Dark areas are visible in both resulting images created by this tutorial. The VH polarization produces a clearer distinguishable burnt area than the VV polarization image, while the VV image also shows darker areas of conformity in the north-west of the burnt area. Looking at the burn extent as provided by the EMS, we can see that their classification of the burnt area aligns much better and clearer with the VH polarization result of this tutorial. Therefore, I conclude that the VH result is more suitable for detecting burnt areas than the VV image.

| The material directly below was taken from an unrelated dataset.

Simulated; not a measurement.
{"fragment": "CH3C", "formula": "C2H3", "face": "TiSi(210)", "about": "Part of a network of reactions for the thermal atomic layer deposition of TiSi on itself. The slab was cut from the crystal at rev-vdW-DF2's lattice (a = 6.520, b = 3.632, c = 4.994 Å), and is 8.2 Å thick, with its lowest 56% of atoms held and Si outermost. In rev-vdW-DF2 it had the lowest surface energy of 38 endings of 9 low-index faces that aren't polar, each in its smallest cell, at chemical potentials midway between those of the film's equilibria with its two neighbouring solids. In rev-vdW-DF2's tests of this slab with Cl, CO and an adatom, a finer k-mesh than the energies' moved an energy of adsorption by up to 0.005 eV (0.3%), a wider cell (where the site was the same) by 0.006 eV (0.4%), and more held layers by 0.03 eV (1.6%), where the percentages are of those energies' mean size.", "method": "Plane-wave PAW DFT. rev-vdW-DF2 made the structures and vibrations, from starts that learned potentials proposed, and r²SCAN+rVV10, optB88-vdW and RPBE are single points on those structures. optB88-vdW is close kin to rev-vdW-DF2, so their agreement shows little, and RPBE has no dispersion, so it binds large fragments too weakly. A star marks what is adsorbed. Each fragment is alone in its cell on a clean face, where a film that grows is crowded and rough. Energies are electronic, with no zero-point energy unless they say so. The slab is Ti32Si32, with its lowest 36 atoms held, in a cell of 0.97 nm² by 25 Å, with a dipole correction. Its k-mesh is 2×2 shifted for structures and 3×3 shifted for energies, which are extrapolated from a Gaussian smearing of 0.2 eV. Each energy had a search for lower electronic states. rev-vdW-DF2's also tested for a magnet, and the other methods have spin only where it found one. Free molecules and solids were relaxed in rev-vdW-DF2 too, in cells and meshes of their own, and each method has one cutoff for them and the slab. Atoms count as bonded within 1.22 times the sum of their covalent radii plus 0.1 Å, and hollows of different stacking aren't told apart.", "search": "The learned potential PET-MAD relaxed 40 starts, which were made by docking it at random sites. It then tried 16 changes to the lowest. Another learned potential relaxed 96 more starts. DFT relaxed 4 of the proposed structures.", "known_errors": ["Against 9 binding energies of H, O and small molecules on Ru, Rh and Ir, derived from measurements, the mean absolute error was 0.33 eV (29% of the mean size) in rev-vdW-DF2, 0.49 (43%) in r²SCAN+rVV10, 0.33 (29%) in optB88-vdW and 0.29 (25%) in RPBE. In rev-vdW-DF2, all of them were too strong. RPBE's error is mostly that of NH₃ and two alkanes, which it binds too weakly or not at all. In rev-vdW-DF2, 7 differences between them of over 0.2 eV (0.61 on average) were 25% off, and 100% had the right sign. So rev-vdW-DF2 missed our pass mark (0.2 eV and 25%, with differences under 50% off and 85% right in sign). Trends between faces are barely tested. No measured case had a halogen, a precursor or a large ligand, or was on Mo or a compound.", "A random 75 early fragments were searched again, about three times as hard and from another seed. In rev-vdW-DF2 that found a state over 0.1 eV lower (3% of a mean formation energy) in 6 of them, by at most 0.8 eV. The larger ones among them had had about 50 to 65 starts on PET-MAD, where later ones have 112."], "formation_energy_eV": {"reaction": "2 CH4(g) → CH3C* + 2.5 H2(g)", "rev-vdW-DF2": 1.65, "r²SCAN+rVV10": 1.85, "optB88-vdW": 1.66, "RPBE": 2.46, "range": "0.81 eV, 43% of their mean size (0.20 eV without RPBE)", "signs": "agree"}, "in_rev-vdW-DF2": {"bonded": "C to 1 Si and 2 Ti; C to 1 Ti; H to 1 Ti", "bonds_to_the_slab_Å": {"C1–Si(s)": [1.91], "C1–Ti(s)": [2.04, 2.09], "C2–Ti(s)": [2.48], "H5–Ti(s)": [2.08]}, "own_bonds_Å": {"C1–C2": 1.49, "C2–H3": 1.1, "C2–H4": 1.1, "C2–H5": 1.16}, "bader_charge_e": -1.35, "bader_charges_e": {"C1": -1.34, "C2": -0.02, "H3": 0.04, "H4": 0.04, "H5": -0.06}, "work_function_eV": {"clean": 4.59, "with_it": 4.3}, "d_band_centre_of_the_bonded_atoms_when_clean_eV": 1.05, "largest_move_of_a_slab_atom_Å": 0.13, "wavenumbers_cm-1": "170 204 280 384 403 438 974 996 1091 1332 1386 1478 2390 2940 2995", "poses_and_their_eV_above_it_on_the_structures_mesh": [["C to 1 Si and 2 Ti; C to 1 Ti; H to 1 Ti", 0.0], ["C to 1 Si and 2 Ti", 0.1], ["C to 1 Si and 2 Ti; C to 1 Ti; H to 1 Ti", 0.11], ["C to 1 Si and 2 Ti", 0.22]], "structure_Å": "C1 0.00 0.00 0.74; C2 -0.88 -0.14 1.93; H3 -0.89 -1.17 2.33; H4 -0.65 0.57 2.74; H5 -2.00 0.07 1.71; Ti(s) 1.08 -0.91 -0.74; Ti(s) -1.75 0.33 -0.34; Si(s) 0.45 1.71 0.02"}, "run_times": ["a search for a fragment's poses with the learned potential PET-MAD (69 atoms): 136 s on 16 vCPUs (AMD EPYC).", "relaxations with a learned potential, and not DFT (69 atoms): 9 s on one shared H100.", "rev-vdW-DF2 relaxation of a slab, 5 runs (64 to 69 atoms): 38 to 265 s each on 16 vCPUs (AMD EPYC, Intel Xeon).", "rev-vdW-DF2 single point on a slab, with a search for lower electronic states, 4 runs (64 to 69 atoms): 60 to 673 s each on 16 vCPUs (AMD EPYC, Intel Xeon).", "r²SCAN+rVV10 single point on a slab, with a search for lower electronic states, 2 runs (64 to 69 atoms): 83 to 346 s each on 16 vCPUs (AMD EPYC, Intel Xeon).", "optB88-vdW single point on a slab, with a search for lower electronic states, 2 runs (64 to 69 atoms): 66 to 72 s each on 16 vCPUs (AMD EPYC, Intel Xeon).", "RPBE single point on a slab, with a search for lower electronic states, 2 runs (64 to 69 atoms): 24 to 32 s each on 16 vCPUs (AMD EPYC, Intel Xeon).", "rev-vdW-DF2 force constants of an adsorbate by finite differences in the DFT code (69 atoms): 543 s on 16 vCPUs (Intel Xeon)."]}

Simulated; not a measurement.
{"formula": "ScInCl6", "space_group": "C2", "property": "one free layer's structure and bands, and the energy to peel it off the crystal", "method": {"name": "r²SCAN+rVV10, with HSE06 for the gap that is marked so", "program": "dft", "known_error": "In our tests its exfoliation energies lay within the wide scatter of measurements for three crystals and 35% under the one measurement for a fourth, the gaps of 11 monolayers were on average a fifth narrower than tunnelling spectra give on a substrate (which itself narrows them), and the ionisation energies of three dichalcogenides were within 0.15 eV of the usual values on a substrate, so that with the narrow gaps their affinities came out 0.4 to 0.6 eV too large, while wide-gap BN's ionisation energy was 1.5 eV too small. Those tests were all without HSE06."}, "notes": ["The layer's values leave out spin–orbit coupling.", "The shortest contact between the crystal's layers is Cl–Cl.", "The layer was relaxed with about 14 Å of vacuum between its images, keeping its symmetry, and wasn't tested for distortions or unstable vibrations. Its cell is converged to about 0.3% by its stress, with any steps made between relaxations in fixed cells.", "The space group and the ground state are the bulk crystal's, as are the sizes of the errors in the later notes, though their warnings about the method hold for the layer too.", "The remaining notes are on the crystal's structure and ground state.", "The gap of a halide in r²SCAN+rVV10 is typically 25 to 35% too narrow, by our tests."], "caution": "Some of these results are doubtful; see the notes after them.", "structure": {"free_layer": {"layer_group_in_its_standard_setting": "p312", "cell": {"a": 6.395, "b": 6.395, "gamma": 120.0}, "columns": ["element", "x", "y", "height_Å"], "atoms": [["Sc", 0.3333, 0.6667, 0.0], ["In", 0.0, 0.0, 0.0], ["Cl", 0.0249, 0.6877, -1.434], ["Cl", 0.3123, 0.3372, -1.434], ["Cl", 0.6628, 0.9751, -1.434], ["Cl", 0.0249, 0.3372, 1.434], ["Cl", 0.3123, 0.9751, 1.434], ["Cl", 0.6628, 0.6877, 1.434]], "relaxed_in": "r²SCAN+rVV10"}, "bulk_crystal": {"cell": {"a": 6.39, "b": 11.047, "c": 6.274, "beta": 109.55}, "sites": [["Sc", "2a", 0, 0, 0], ["In", "2a", 0, 0.3327, 0], ["Cl", "4c", 0.2237, 0.1645, 0.2446], ["Cl", "4c", 0.2419, 0.9911, 0.76], ["Cl", "4c", 0.2475, 0.344, 0.7594]], "relaxed_in": "r²SCAN+rVV10", "starting_structure": "a calculated one from the Open Quantum Materials Database"}}, "values": {"exfoliation_energy_meV_per_Å2": 10.8, "exfoliation_energy_meV_per_atom": 48, "layer_band_gap_eV": 4.06, "layer_gap_is_direct": null, "layer_least_direct_gap_eV": 4.08, "layer_least_direct_gap_at": "Γ", "layer_band_gap_hse06_eV": 5.03, "layer_ionisation_energy_eV": 8.55, "layer_electron_affinity_eV": 4.49, "layer_magnetic_order": "none", "layer_thickness_between_outermost_nuclei_Å": 2.87, "layer_strain_when_freed_percent": {"least": 0.1, "greatest": 0.2}, "layer_spacing_in_the_crystal_Å": 5.91, "shortest_contact_between_layers_Å": 3.66}, "ground_state": {"method": "r²SCAN+rVV10", "program": "dft", "energy_above_hull_meV_per_atom": 12, "magnetic_order": "none"}, "notes_on_the_results": {"notes": ["The layer's gap comes out indirect, with its valence top at K and its conduction bottom at Γ, but by under 0.1 eV, too little for the method to settle.", "In HSE06, by the DFT code, at the same positions and without spin–orbit coupling, the layer's gap is 5.03 eV, direct or nearly so. The crystal's gap in HSE06 is 4.83 eV."]}, "run_times": {"this_property": ["r²SCAN+rVV10 single point, 9 runs (8 atoms): from 5 s (16 k-points, cell with vacuum) to 12 s (80 k-points) on 4 vCPUs, summing to 80 s.", "r²SCAN+rVV10 relaxation in a fixed cell, 4 runs (8 atoms, 16 k-points, cell with vacuum, 4 steps): 11 to 22 s each on 4 vCPUs, summing to 64 s.", "r²SCAN+rVV10 single point with band energies, 2 runs (8 atoms, 16 k-points, cell with vacuum): 9 s (bands at 18 k-points) and 25 s (bands at 20 k-points) on 4 vCPUs.", "HSE06 single point with band energies, 2 runs (8 atoms): 11 s (3×3×3 k-mesh, bands at 4 k-points) and 27 s (12 k-points, bands at 3 k-points, cell with vacuum) on 16 vCPUs (AMD EPYC).", "Together these used 22 vCPU-minutes."]}}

The main outcome/characteristic of the VV image is the clear visibility of the mine area. Looking at the area classified as “Industry/Utilities – Extraction Mine”, it lines up very well with the darker circular areas visible in the VV image.
Also, the orthorectifying and geocorrection have succeeded, since the areas align perfectly with the result provided by the EMS as well as the burnt area shapefile.


In retrospect, it can be said that we performed an analysis from the start to the finish. Starting from bare radar images, we performed and learned about all steps necessary to extract information from the data. By describing the tools and methods we used, insights into the inner workings of preprocessing radar data as well as the basics of radar technology and the geocorrection of images were gained.

It was also very interesting to see that both polarizations showed different results, with VH showing the mining area, while VV showed the burnt area. It was also reaffirming to see that a reputable source such as the EMS came to the same results, allowing us to retrace their steps and see that the techniques we learn about and use are also applied by organizations on the cutting edge of scientific applications.

This data needs to go through quite an extensive preprocessing scheme, which most likely is similar for many different applications. Steps such as the correction, speckle/noise reduction and the terrain correction surely are done by many researchers on their own time and machines; this might be a case for ARD (analysis ready data). Hosting preprocessed images might make radar data more accessible to a broader audience and save time for the end users.